Steganalysis classifier training via minimizing sensitivity for different imaging sources
Introduction
Steganography presents a potential security threat to society, in general and corporations, in particular. Embedded messages, named stego messages, are hidden in digital media such as images [1], [2], [3], audio [4] and video [5] for secret communication. Steganalysis is a technique used to determine whether a digital media has a stego message or not. Current learning based steganalysis methods consist of two major components: a feature extractor and a classifier. Steganalysis classifiers are trained by a set of images which consist of both clean and stego images. Among different types of digital media, JPEG image is the most widely used digital media on the Internet. Therefore, JPEG is a favorable carrier of steganography. In particular, for most JPEG steganalysis, both training and testing datasets use JPEG images compressed by the same quantization table. When different compression quantization tables are used for training and testing image sets, the performance of the steganalysis classifier degrades significantly [6], [7].
With the ever proliferation of digital cameras and image editing software available today, JPEG images on the Internet are compressed by many different quantization tables [8]. Moreover, a growing number of digital camera manufacturers, such as Sony, Nikon and Pentax, adopt variable quantization tables which are computed based on the image content dynamically. By using the quantization table for training to re-compressing an image, which is compressed by an unseen quantization table, cannot recover an image directly. Extra quantization step will change the steganalysis features of the JPEG image [9]. Therefore it would be unreasonable or impracticable to assume prior knowledge of compression quantization table of an unseen image examined for stego message.
In the real world situation, both images and quantization tables could be different from those used for training the classifier. In addition to quantization table difference, the difference in image content will also affect the performance of steganalysis [10]. The extracted steganalysis feature values will be different from those of the training images [7]. These differences could be treated as perturbation in features and are unavoidable. So, the robustness of steganalysis classifier with respect to feature perturbations is essential to its performance.
Current steganalysis methods make use of off-the-shelf classification methods such as neural network [11], [12], Support Vector Machine (SVM) [13], [14], dynamic evolving neural fuzzy inference system [15] and ensemble of classifiers [16], [17]. However, none of them addresses the issue of perturbation between training and testing images.
In this work, we propose a Localized Generalization Error Steganalysis classifier (LG-Steganalyzer), which is robust to images compressed by quantization tables different from that of training images. Such a situation is unavoidable in real-world applications. A Radial Basis Function Neural Network (RBFNN) is trained via a minimization of a training error and a stochastic sensitivity. RBFNN is selected because of its fast training speed in the presence of large data which is important for dealing with network security problems. The stochastic sensitivity is proposed to capture the influence of feature perturbation created by changes in JPEG quantization table of testing images with respect to the RBFNN classification. With the proposed steganalyzer training method, the LG-Steganalyzer provides a better robustness of steganalysis in real-world applications. Major contributions of the LG-Steganalyzer to steganalysis are:
- 1.

Activities
• a. Using the steganalysis text, answer these short questions:
(i) What are the two major components of current learning based steganalysis methods?
(ii) Which three digital camera manufacturers are named as adopting variable quantization tables?
(iii) What does the abbreviation RBFNN stand for?
• b. Decide whether each statement below agrees with the steganalysis text. Reply yes or no to each and quote the words that settle it.
(i) JPEG is the digital media used most widely on the Internet.
(ii) The differences treated as perturbation in features can be avoided.
(iii) RBFNN is slow to train when large data is present.

Data for analysis
DFT results

The (110) surface plane of Hf₃TaRh₂ (P4/mmm) (9.2 Å film) was studied in r2SCAN+SOC, where its work function Φ equals 4.17 eV.
Within HSE, the (101) surface plane of Rh₃BSn (P4/mbm) (10.2 Å film) (remark: doubtful: it includes the strain energy of another functional's geometry) is found to have a surface energy σ of 2.10 J/m2.
Within HSE, a neutral Ni vacancy in RhCo5Ni2 (Pmmn) (32-atom cell, from the pure elements) (remark: doubtful: it includes the strain energy of another functional's geometry) is found to have an E_f of 0.68 eV.
Cr_{W} in a sheet of WMo₂S₆ (1 in 4) was studied in HSE, where its EA equals 4.40 eV.
A neutral H interstitial in Zr6ZnSb2 (P31m) (27-atom cell, from the pure elements) was studied in optPBE-vdW (remark: doubtful: it includes the strain energy of another functional's geometry), where its E_f equals -0.70 eV.
Within GGA-PBEsol, the (010) surface of Pd2SnP (Pnma) (9.2 Å film) is found to have an electronic density of states near the Fermi level (within about 0.2 eV) of 0.515 states/eV per atom.
The (010) surface plane of Zr₄BTe₄ (C2/m) (5.6 Å film) was studied in r²SCAN, where its electronic density of states near the Fermi level (within about 0.2 eV) equals 0.361 states/eV per atom.
Within r2SCAN+D3(BJ)-ATM+SOC, Cl_{S} in a sheet of YSI (1 in 12) (remark: doubtful: it includes the strain energy of another functional's geometry) is found to have a substitution energy of 1.08 eV.
Sr₂Ta₂O₇ (C2/m) was studied in GGA-PBEsol, where its bulk modulus B equals 89 GPa.
Br substituting for O (site 1 of 2) in NiB2O4 (C2/c) (6.25% Br) was studied in optB86b-vdW (remark: not the ground state), where its total magnetic moment per cell equals 7 μ_B and its max. atomic spin moment ms equals 1.581 μ_B.
Within r²SCAN, neutral Ga_{Mn} (site 1 of 2) in InMn₂GaO₆ (R3) (40-atom cell, from the pure elements) is found to have an E_f of 0.36 eV.
Be_{Pt} in L12 TiPt₃ (Pm3̄m) (1 in 24) was studied in LDA (remark: doubtful: it includes the strain energy of another functional's geometry), where its substitution energy equals 1.04 eV.
Within HSE, the (100) surface plane of Rb₂NbO₃F (I4mm) (4.0 Å film) is found to have an IP of 5.39 eV.
Within r²SCAN, AgCuCdSiSe4 (I-4) is found to have a length of lattice vector a of 5.834 Å and a c-axis length of 11.26 Å.
A sheet of FeC₆Sn₂N₆ (P3̄) (2 layers) was studied in HSE06+D3 (remark: doubtful: the cell isn't fully relaxed), where its IP equals 6.37 eV.
Fe_{W} in V₂W (Fd3̄m) (25% Fe) was studied in TM, where its electronic density of states near the Fermi level (within about 0.4 eV) equals 0.785 states/eV per atom, its spin polarization near EF equals 23.09 %, its total magnetic moment per cell equals 2.945 μ_B and its max. atomic spin moment ms equals 2.533 μ_B.
Within GGA-PBEsol, the (100) surface plane of CsAsF₄ (C2) (19.0 Å film) is found to have an EA of 2.22 eV.
TiIrO4 (Pmn21) was studied in GGA-PBEsol, where its formation energy per atom equals -1.96 eV/atom.
Within r2SCAN+rVV10, Na_{Hf} in HfTe₃ (P2₁/m) (1 in 8) is found to have a length of lattice vector a of 5.920 Å, a unit cell dimension b of 3.896 Å, a c-axis length of 10.39 Å, an average nearest-neighbor distance at the 8-coordinate dopant site of 3.186 Å and a change in average atomic volume of 2.287 %.
Within r²SCAN, Cs_{K} (site 2 of 2) in K₂Li₄AsSb (Pmm2) (1 in 8) is found to have a length of lattice vector a of 4.614 Å, a unit cell dimension b of 6.938 Å, a c-axis length of 6.518 Å, an average nearest-neighbor distance at the 12-coordinate dopant site of 3.704 Å and a change in average atomic volume of 2.478 %.
Cd substituting for Mo in A15 Mo3Si (Pm-3n) (1 in 24) was studied in r²SCAN (remark: doubtful: the average over energy may be far from the value at the Fermi level itself, and can even change the other way), where its electronic density of states near the Fermi level (within about 0.4 eV) equals 0.492 states/eV per atom.
ScZr₄In₅ (P4/mmm) was studied in LDA (remark: doubtful: it includes the strain energy of another functional's geometry), where its formation energy per atom equals -0.43 eV/atom.
Within GGA-PBEsol, the (101̄0) surface plane of UNi₂ (P6₃/mmc) (4.2 Å film) is found to have an average nearest-neighbour interatomic distance of 2.518 Å, a z_max − z_min of the slab's atomic positions of 2.738 Å and a minimum distance between any two atoms of 2.373 Å.
Within r²SCAN, a (100) film of YNi2Sb2 (about 9 Å thick (on the ordered crystal's own axes)) is found to have a work function Φ of 4.23 eV.
Within r2SCAN+rVV10, a sheet of GaSnTe (R3̄m) (2 layers) is found to have an electronic density of states near the Fermi level (within about 0.2 eV) of 0.058 states/eV per atom.
ZrFeSb (P6₃mc) was studied in HSE, where its calculated band gap Eg equals 0.00 eV.
The (010) surface plane of TiRu₃Al₂ (Cmmm) (6.3 Å film) was studied in HSE (remark: doubtful: it includes the strain energy of another functional's geometry), where its surface energy σ equals 2.32 J/m2.
Neutral Vac_{Al} (next to 6 Al and 6 Ti) in Ti₅NbAl₂C₄ (P3m1) (48-atom cell) was studied in GGA-PBEsol, where its electronic density of states near the Fermi level (within about 0.4 eV) equals 0.410 states/eV per atom.
Br_{O} (next to 2 Sc and 1 Ta) in wolframite-type ScTaO₄ (1 in 16) was studied in vdW-DF2, where its calculated widest band gap in the vicinity of the Fermi level equals 2.643 eV and its calculated HOMO-LUMO gap equals 0.372 eV.
The (11-20) surface of Ag2PdSn (P-6m2) (9.0 Å film) was studied in HLE17, where its work function Φ equals 4.69 eV.
Pb substituting for Sb in CeSb (Fm-3m) (1 in 16) was studied in rMS-RPBEl, where its max. atomic spin moment ms equals 0.803 μ_B.
A neutral Al-on-Zr antisite in ZrIrCuAl (F-43m) (32-atom cell) was studied in GGA-PBEsol, where its electronic density of states near the Fermi level (within about 0.4 eV) equals 0.551 states/eV per atom.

Results for the exercise
• a.
(i) A feature extractor and a classifier.
(ii) Sony, Nikon and Pentax.
(iii) Radial Basis Function Neural Network.

• b.
(i) Yes: "JPEG image is the most widely used digital media on the Internet"
(ii) No: "These differences could be treated as perturbation in features and are unavoidable."
(iii) No: "its fast training speed in the presence of large data"